TASK DIRECTIONS
Check each statement against the page excerpt below about a conference support device, answering yes if it agrees and no if it does not, and quote the deciding words exactly for each: (a) In claim 4, the neural network is used to recognize the speaker's emotion from the voice. (b) Claim 5 has the hardware processor use pattern matching for an action unit. (c) In claim 7, the emotion is recognized from the voice first and from the video afterward.

PAGE EXCERPT
---

2. The conference support device according to claim 1, further comprising:
a video input part into which a video obtained by photographing the conference participant is input, wherein
the hardware processor specifies the speaker from the video, and
recognizes the emotion of the specified speaker.
3. The conference support device according to claim 2, wherein
the hardware processor recognizes the emotion of the speaker from the video.
4. The conference support device according to claim 3, wherein
the hardware processor recognizes the emotion of the speaker from the video using a neural network.
5. The conference support device according to claim 3, wherein
the hardware processor recognizes the emotion from the video by using pattern matching for an action unit used in a facial expression description method.
6. The conference support device according to claim 1, wherein
the hardware processor recognizes the emotion of the speaker from the voice.
7. The conference support device according to claim 2, wherein
the hardware processor recognizes the emotion of the speaker from the video, and then recognizes the emotion of the speaker from the voice.

---

ENTRIES PROVIDED

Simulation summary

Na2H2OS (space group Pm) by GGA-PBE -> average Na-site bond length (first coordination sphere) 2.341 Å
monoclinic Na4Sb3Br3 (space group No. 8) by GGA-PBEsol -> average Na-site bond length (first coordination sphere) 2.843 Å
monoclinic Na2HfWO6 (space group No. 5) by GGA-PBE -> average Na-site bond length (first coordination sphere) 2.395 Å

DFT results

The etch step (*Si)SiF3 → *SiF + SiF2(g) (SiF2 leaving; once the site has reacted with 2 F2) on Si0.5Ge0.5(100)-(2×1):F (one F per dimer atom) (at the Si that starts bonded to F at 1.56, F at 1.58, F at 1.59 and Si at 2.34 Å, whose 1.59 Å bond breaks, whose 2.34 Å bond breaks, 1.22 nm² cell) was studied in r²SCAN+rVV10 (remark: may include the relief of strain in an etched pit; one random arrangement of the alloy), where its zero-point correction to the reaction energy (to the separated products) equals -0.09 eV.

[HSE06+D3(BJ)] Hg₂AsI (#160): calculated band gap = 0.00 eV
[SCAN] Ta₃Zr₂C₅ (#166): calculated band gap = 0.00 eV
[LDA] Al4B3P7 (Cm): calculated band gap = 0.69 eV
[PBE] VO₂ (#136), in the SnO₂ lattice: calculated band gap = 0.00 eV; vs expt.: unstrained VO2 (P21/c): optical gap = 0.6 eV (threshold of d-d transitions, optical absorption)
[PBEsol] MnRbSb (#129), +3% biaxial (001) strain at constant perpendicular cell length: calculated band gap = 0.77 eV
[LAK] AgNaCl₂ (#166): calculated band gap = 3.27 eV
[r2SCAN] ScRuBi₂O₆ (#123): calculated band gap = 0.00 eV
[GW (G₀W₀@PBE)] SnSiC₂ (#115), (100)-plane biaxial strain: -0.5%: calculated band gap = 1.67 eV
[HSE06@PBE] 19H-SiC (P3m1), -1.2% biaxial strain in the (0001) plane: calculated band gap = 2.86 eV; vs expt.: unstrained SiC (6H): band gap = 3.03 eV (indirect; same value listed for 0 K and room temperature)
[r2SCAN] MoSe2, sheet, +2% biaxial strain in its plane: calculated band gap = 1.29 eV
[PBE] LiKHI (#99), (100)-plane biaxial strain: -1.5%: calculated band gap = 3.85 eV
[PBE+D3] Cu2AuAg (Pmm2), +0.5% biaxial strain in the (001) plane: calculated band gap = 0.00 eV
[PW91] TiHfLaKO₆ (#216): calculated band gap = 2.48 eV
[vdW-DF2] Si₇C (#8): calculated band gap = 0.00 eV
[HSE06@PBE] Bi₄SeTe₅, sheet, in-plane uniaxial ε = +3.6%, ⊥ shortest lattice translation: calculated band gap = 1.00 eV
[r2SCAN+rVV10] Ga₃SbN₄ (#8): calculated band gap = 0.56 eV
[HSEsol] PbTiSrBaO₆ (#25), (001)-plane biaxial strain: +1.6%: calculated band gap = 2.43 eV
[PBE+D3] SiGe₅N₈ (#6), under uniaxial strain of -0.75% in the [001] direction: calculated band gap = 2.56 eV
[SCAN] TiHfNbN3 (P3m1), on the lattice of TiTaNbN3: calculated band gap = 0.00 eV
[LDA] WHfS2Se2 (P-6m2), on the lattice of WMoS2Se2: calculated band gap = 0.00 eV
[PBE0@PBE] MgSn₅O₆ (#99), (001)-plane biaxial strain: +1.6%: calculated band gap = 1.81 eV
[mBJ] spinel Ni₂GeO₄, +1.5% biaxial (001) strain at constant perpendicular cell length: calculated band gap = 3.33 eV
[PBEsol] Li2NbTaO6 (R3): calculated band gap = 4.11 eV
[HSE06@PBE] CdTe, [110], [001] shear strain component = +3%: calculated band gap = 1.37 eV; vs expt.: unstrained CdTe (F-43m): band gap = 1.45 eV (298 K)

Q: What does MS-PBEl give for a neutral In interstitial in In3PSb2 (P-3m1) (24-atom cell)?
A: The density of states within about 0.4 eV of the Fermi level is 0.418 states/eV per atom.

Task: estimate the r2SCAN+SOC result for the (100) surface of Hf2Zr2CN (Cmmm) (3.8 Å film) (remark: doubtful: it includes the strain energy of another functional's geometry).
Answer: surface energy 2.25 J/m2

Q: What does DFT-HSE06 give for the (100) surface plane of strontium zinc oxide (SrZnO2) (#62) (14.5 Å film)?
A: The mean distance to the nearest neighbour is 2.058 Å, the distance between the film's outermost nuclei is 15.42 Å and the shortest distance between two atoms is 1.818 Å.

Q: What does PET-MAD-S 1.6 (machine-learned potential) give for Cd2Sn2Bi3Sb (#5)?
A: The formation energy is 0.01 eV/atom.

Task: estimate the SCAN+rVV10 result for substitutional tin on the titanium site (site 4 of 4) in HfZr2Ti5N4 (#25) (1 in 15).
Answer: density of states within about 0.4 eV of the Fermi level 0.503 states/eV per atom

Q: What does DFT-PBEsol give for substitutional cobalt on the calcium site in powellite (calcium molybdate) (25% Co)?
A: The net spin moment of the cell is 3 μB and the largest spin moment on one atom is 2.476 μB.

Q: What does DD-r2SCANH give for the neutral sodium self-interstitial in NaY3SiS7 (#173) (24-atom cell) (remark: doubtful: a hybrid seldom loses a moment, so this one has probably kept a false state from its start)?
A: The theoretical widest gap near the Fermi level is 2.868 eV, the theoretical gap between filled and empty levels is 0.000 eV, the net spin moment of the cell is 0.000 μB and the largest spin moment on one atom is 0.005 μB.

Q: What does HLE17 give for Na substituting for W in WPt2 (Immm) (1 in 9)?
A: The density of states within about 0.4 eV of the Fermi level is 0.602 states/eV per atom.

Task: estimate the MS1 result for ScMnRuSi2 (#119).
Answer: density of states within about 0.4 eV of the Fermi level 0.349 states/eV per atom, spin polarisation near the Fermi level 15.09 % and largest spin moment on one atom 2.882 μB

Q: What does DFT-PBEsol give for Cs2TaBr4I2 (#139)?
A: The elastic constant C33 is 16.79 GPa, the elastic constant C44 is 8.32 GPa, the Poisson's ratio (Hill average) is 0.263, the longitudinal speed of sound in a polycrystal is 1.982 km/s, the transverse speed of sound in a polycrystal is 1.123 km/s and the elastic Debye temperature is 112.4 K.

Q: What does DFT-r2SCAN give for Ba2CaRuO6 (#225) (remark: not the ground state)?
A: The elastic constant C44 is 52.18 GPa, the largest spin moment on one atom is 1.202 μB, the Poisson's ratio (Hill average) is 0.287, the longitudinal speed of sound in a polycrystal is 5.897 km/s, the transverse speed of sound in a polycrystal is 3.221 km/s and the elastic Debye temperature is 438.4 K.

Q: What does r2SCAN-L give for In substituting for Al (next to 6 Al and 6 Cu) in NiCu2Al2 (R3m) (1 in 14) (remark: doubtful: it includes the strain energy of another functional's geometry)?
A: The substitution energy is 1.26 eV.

---

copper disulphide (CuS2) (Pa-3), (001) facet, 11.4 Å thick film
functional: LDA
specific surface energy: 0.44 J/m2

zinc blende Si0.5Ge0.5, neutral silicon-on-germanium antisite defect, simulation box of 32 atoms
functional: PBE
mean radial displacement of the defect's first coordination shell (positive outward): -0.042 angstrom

---

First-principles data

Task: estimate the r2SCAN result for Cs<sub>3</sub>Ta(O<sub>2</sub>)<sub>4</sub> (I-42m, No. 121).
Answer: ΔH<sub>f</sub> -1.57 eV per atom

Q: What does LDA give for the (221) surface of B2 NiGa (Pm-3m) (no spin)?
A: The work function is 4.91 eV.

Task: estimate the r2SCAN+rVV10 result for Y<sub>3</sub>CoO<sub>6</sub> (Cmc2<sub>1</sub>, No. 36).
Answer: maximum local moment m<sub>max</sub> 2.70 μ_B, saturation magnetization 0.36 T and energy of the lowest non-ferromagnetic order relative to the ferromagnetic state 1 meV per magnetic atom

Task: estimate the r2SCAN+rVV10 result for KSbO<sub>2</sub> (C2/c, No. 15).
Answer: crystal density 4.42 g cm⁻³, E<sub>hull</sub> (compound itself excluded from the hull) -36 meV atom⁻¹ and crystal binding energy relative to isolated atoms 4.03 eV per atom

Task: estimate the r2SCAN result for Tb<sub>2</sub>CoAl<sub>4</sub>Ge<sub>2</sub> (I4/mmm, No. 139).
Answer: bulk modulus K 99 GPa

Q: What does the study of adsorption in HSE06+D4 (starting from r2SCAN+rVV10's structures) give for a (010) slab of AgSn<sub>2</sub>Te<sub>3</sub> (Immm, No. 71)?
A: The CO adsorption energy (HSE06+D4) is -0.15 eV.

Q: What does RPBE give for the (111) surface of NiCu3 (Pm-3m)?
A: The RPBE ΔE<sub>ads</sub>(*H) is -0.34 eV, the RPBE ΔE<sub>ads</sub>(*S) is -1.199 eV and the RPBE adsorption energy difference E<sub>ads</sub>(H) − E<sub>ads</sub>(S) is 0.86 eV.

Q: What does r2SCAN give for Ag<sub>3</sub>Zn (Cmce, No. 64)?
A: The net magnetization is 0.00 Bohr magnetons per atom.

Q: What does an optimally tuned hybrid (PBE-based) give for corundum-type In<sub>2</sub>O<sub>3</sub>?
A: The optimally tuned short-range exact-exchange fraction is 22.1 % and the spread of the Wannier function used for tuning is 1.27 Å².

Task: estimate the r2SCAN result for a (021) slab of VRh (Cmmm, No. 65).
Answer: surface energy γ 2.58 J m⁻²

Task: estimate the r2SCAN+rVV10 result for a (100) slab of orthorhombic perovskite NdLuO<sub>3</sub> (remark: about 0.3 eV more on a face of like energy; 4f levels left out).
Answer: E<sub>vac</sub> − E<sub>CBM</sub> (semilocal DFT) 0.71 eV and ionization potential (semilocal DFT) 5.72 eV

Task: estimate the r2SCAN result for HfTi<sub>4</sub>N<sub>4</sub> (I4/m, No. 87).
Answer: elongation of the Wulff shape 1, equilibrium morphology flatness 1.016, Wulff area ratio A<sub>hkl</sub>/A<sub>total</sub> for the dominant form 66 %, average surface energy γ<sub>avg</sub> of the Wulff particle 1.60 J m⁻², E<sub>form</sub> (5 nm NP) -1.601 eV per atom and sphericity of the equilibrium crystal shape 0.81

---

OUTPUT FOR THIS TASK
(a) No: "recognizes the emotion of the speaker from the video using a neural network"
(b) Yes: "by using pattern matching for an action unit used in a facial expression description method"
(c) No: "recognizes the emotion of the speaker from the video, and then recognizes the emotion of the speaker from the voice"